May 25, 2012 | Author: Tim Williams

One view of the future of our business is that increasingly agencies will make the majority of their revenues from the intellectual property they create instead of the hours they work.  The “work for hire” model that has persisted for the last half-century is becoming a less and less profitable way to make a living.

What’s wrong with “work for hire”

Look at an agency contract and you’ll likely find language like this:  “All rights, title, and interest in the Work Product (“work made for hire”) is hereby assigned by Agency to Client.”  In other words, everything the agency creates the client owns.  While this kind of approach might make sense for some other professional services – accounting and law, for example – it actually makes little sense for a creative services business that creates valuable, long-lasting intellectual property.

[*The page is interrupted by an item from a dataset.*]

15.593], [-0.553, -5.683, 15.587], [5.592, -14.437, 15.598], [2.604, -13.321, 18.094], [-1.657, -13.883, 18.185], [4.95, -16.658, 18.184], [0.718, -17.197, 18.094], [7.176, -19.984, 18.145], [2.939, -20.513, 18.071], [9.494, -23.24, 18.067], [5.228, -23.785, 18.138], [-1.524, -16.326, 19.667], [0.388, -12.484, 19.712], [0.778, -19.567, 19.712], [2.687, -15.729, 19.668], [2.994, -22.896, 19.691], [4.935, -19.09, 19.684], [5.324, -26.196, 19.679], [7.266, -22.398, 19.687], [0.311, -14.992, 22.358], [2.238, -11.168, 22.358], [2.63, -18.269, 22.358], [4.558, -14.445, 22.358], [4.95, -21.546, 22.358], [6.877, -17.722, 22.358], [7.269, -24.823, 22.358], [9.196, -21.0, 22.358], [2.369, -13.535, 23.868], [-1.878, -14.081, 23.868], [4.688, -16.812, 23.868], [0.442, -17.358, 23.868], [7.008, -20.089, 23.868], [2.761, -20.636, 23.868], [9.327, -23.366, 23.868], [5.081, -23.913, 23.868], [-1.747, -16.448, 26.14], [0.18, -12.625, 26.14], [0.573, -19.725, 26.14], [2.5, -15.902, 26.14], [2.892, -23.002, 26.14], [4.819, -19.179, 26.14], [5.211, -26.28, 26.14], [7.139, -22.456, 26.14], [0.311, -14.992, 27.65], [2.238, -11.168, 27.65], [2.63, -18.269, 27.65], [4.558, -14.445, 27.65], [4.95, -21.546, 27.65], [6.877, -17.722, 27.65], [7.269, -24.823, 27.65], [9.196, -21.0, 27.65]]}, "structure_relaxed_by_DFT": {"cell_angstrom": [[-6.174, -4.37, 0.0], [9.278, -13.109, 0.0], [0.0, 0.0, 33.15]], "elements": ["O", "O", "O", "O", "O", "O", "La", "La", "La", "Al", "Al", "Al", "Al", "Al", "Al", "La", "La", "La", "O", "O", "O", "O", "O", "O", "O", "O", "O", "O", "O", "O", "O", "O", "O", "O", "O", "O", "La", "La", "La", "La", "La", "La", "Al", "Al", "Al", "Al", "Al", "Al", "O", "O", "O", "O", "O", "O", "O", "O", "O", "O", "O", "O", "O", "O", "O", "O", "O", "O", "La", "La", "La", "La", "La", "La", "Al", "Al", "Al", "Al", "Al", "Al", "O", "O", "O", "O", "O", "O", "O", "O", "O", "O", "O", "O", "O", "O", "O", "O", "O", "O", "La", "La", "La", "Al", "Al", "Al", "La", "La", "La", "Al", "Al", "Al", "O", "O", "O", "O", "O", "O", "O", "O", "O", "O", "O", "O", "Sb", "Sb", "Sb", "Sb", "Sb", "Sb", "Sb", "Sb", "Sb", "Sb", "Sb", "Sb", "Sb", "Sb", "Sb", "Sb", "Sb", "Sb", "Sb", "Sb", "Sb", "Sb", "Sb", "Sb", "Sb", "Sb", "Sb", "Sb", "Sb", "Sb", "Sb", "Sb", "Sb", "Sb", "Sb", "Sb", "Sb", "Sb", "Sb", "Sb", "Sb", "Sb", "Sb", "Sb", "Sb", "Sb", "Sb", "Sb"], "positions_angstrom": [[0.993, -7.912, 5.5], [-2.1, -3.542, 5.5], [4.085, -12.282, 5.5], [-0.94, -11.727, 5.5], [-4.033, -7.357, 5.5], [2.152, -16.096, 5.5], [0.005, -9.826, 6.442], [-3.088, -5.456, 6.442], [3.097, -14.195, 6.442], [-0.106, -12.923, 6.59], [-3.198, -8.553, 6.59], [2.987, -17.292, 6.59], [3.235, -11.097, 6.59], [0.142, -6.727, 6.59], [-2.95, -2.358, 6.59], [3.1, -7.653, 6.442], [0.008, -3.283, 6.442], [6.192, -12.022, 6.442], [-1.509, -7.679, 6.476], [-4.602, -3.309, 6.476], [1.583, -12.048, 6.476], [4.621, -9.794, 6.476], [1.528, -5.425, 6.476], [7.713, -14.164, 6.476], [2.24, -9.774, 7.612], [-0.852, -5.405, 7.612], [5.333, -14.144, 7.612], [3.892, -5.561, 7.612], [0.799, -1.192, 7.612], [6.984, -9.931, 7.612], [0.755, -7.495, 8.087], [-2.338, -3.126, 8.087], [3.847, -11.865, 8.087], [-0.627, -12.09, 8.087], [-3.719, -7.72, 8.087], [2.466, -16.459, 8.087], [4.655, -9.821, 9.212], [1.563, -5.452, 9.212], [7.748, -14.191, 9.212], [1.569, -12.007, 9.212], [-1.523, -7.638, 9.212], [-4.616, -3.268, 9.212], [1.569, -8.734, 9.183], [-1.523, -4.365, 9.183], [4.662, -13.104, 9.183], [-1.524, -10.909, 9.183], [-4.617, -6.54, 9.183], [1.568, -15.279, 9.183], [3.17, -7.725, 9.175], [0.078, -3.355, 9.175], [6.262, -12.094, 9.175], [-0.04, -9.735, 9.175], [-3.133, -5.365, 9.175], [3.052, -14.104, 9.175], [3.755, -5.448, 10.459], [0.663, -1.079, 10.459], [6.848, -9.818, 10.459], [2.301, -9.94, 10.459], [-0.791, -5.57, 10.459], [5.394, -14.31, 10.459], [0.928, -7.633, 10.608], [-2.165, -3.263, 10.608], [4.02, -12.002, 10.608], [-0.699, -11.88, 10.608], [-3.792, -7.511, 10.608], [2.393, -16.25, 10.608], [0.032, -9.813, 11.857], [-3.062, -5.445, 11.854], [3.122, -14.184, 11.854], [3.12, -7.632, 11.854], [0.028, -3.262, 11.857], [6.211, -12.002, 11.854], [0.032, -13.09, 11.886], [-3.058, -8.719, 11.888], [3.125, -17.459, 11.886], [3.123, -10.91, 11.887], [0.032, -6.539, 11.888], [-3.062, -2.172, 11.886], [-1.446, -7.722, 11.89], [-4.546, -3.344, 11.888], [1.639, -12.084, 11.892], [4.606, -9.729, 11.888], [1.509, -5.35, 11.89], [7.698, -14.099, 11.892], [2.234, -9.724, 12.981], [-0.876, -5.363, 12.98], [5.318, -14.1, 12.981], [3.923, -5.598, 12.98], [0.845, -1.214, 12.981], [7.02, -9.96, 12.98], [-0.633, -12.06, 13.467], [-3.712, -7.678, 13.464], [2.45, -16.435, 13.463], [0.797, -7.502, 13.464], [-2.313, -3.143, 13.467], [3.866, -11.887, 13.464], [4.67, -9.801, 14.641], [1.591, -5.431, 14.646], [7.758, -14.168, 14.639], [1.701, -8.887, 14.471], [-1.391, -4.514, 14.47], [4.781, -13.26, 14.467], [1.594, -12.004, 14.64], [-1.494, -7.618, 14.646], [-4.592, -3.262, 14.641], [-1.621, -10.735, 14.47], [-4.718, -6.365, 14.471], [1.461, -15.115, 14.466], [3.162, -7.663, 14.592], [0.069, -3.29, 14.546], [6.231, -12.027, 14.563], [0.018, -9.764, 14.548], [-3.077, -5.395, 14.594], [3.105, -14.157, 14.56], [-2.444, -9.55, 15.575], [-5.583, -5.207, 15.58], [0.626, -13.948, 15.584], [2.507, -10.087, 15.58], [-0.546, -5.683, 15.575], [5.601, -14.437, 15.585], [2.644, -13.305, 18.098], [-1.64, -13.855, 18.202], [4.984, -16.659, 18.197], [0.748, -17.17, 18.099], [7.176, -19.986, 18.215], [2.971, -20.527, 18.136], [9.495, -23.21, 18.135], [5.23, -23.79, 18.21], [-1.488, -16.297, 19.666], [0.421, -12.476, 19.722], [0.796, -19.543, 19.718], [2.731, -15.705, 19.663], [3.004, -22.895, 19.758], [4.95, -19.067, 19.738], [5.353, -26.194, 19.737], [7.272, -22.387, 19.756], [0.3, -14.998, 22.304], [2.228, -11.175, 22.304], [2.62, -18.275, 22.304], [4.547, -14.452, 22.304], [4.939, -21.552, 22.304], [6.866, -17.729, 22.304], [7.259, -24.83, 22.304], [9.186, -21.006, 22.304], [2.358, -13.542, 23.814], [-1.888, -14.088, 23.814], [4.678, -16.819, 23.814], [0.431, -17.365, 23.814], [6.997, -20.096, 23.814], [2.75, -20.642, 23.814], [9.317, -23.373, 23.814], [5.07, -23.919, 23.814], [-1.758, -16.455, 26.085], [0.17, -12.631, 26.085], [0.562, -19.732, 26.085], [2.489, -15.908, 26.085], [2.881, -23.009, 26.085], [4.808, -19.186, 26.085], [5.201, -26.286, 26.085], [7.128, -22.463, 26.085], [0.3, -14.998, 27.595], [2.228, -11.175, 27.595], [2.62, -18.275, 27.595], [4.547, -14.452, 27.595], [4.939, -21.552, 27.595], [6.866, -17.729, 27.595], [7.259, -24.83, 27.595], [9.186, -21.006, 27.595]]}, "run_times": ["search of a film's placings with PET-MAD (168 atoms): 148 s on 16 vCPUs (AMD EPYC).", "r²SCAN+rVV10 relaxation of a slab, 5 runs (48 to 168 atoms): 22 to 407 s each on 16 vCPUs (AMD EPYC).", "r²SCAN+rVV10 levels of a slab (168 atoms): 156 s on 16 vCPUs (AMD EPYC)."]}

Consider that most of the creative services that agencies themselves hire – actors, musicians, voice talent, illustrators, photographers, etc. – are paid based on usage, and most retain actual ownership of their work.  There’s no reason why agencies can be paid in a similar way.

IP in many forms

Agencies like Anomaly, BBH, Mother, Taxi and others have found ways to capture ongoing revenues from the creation and ownership of IP. 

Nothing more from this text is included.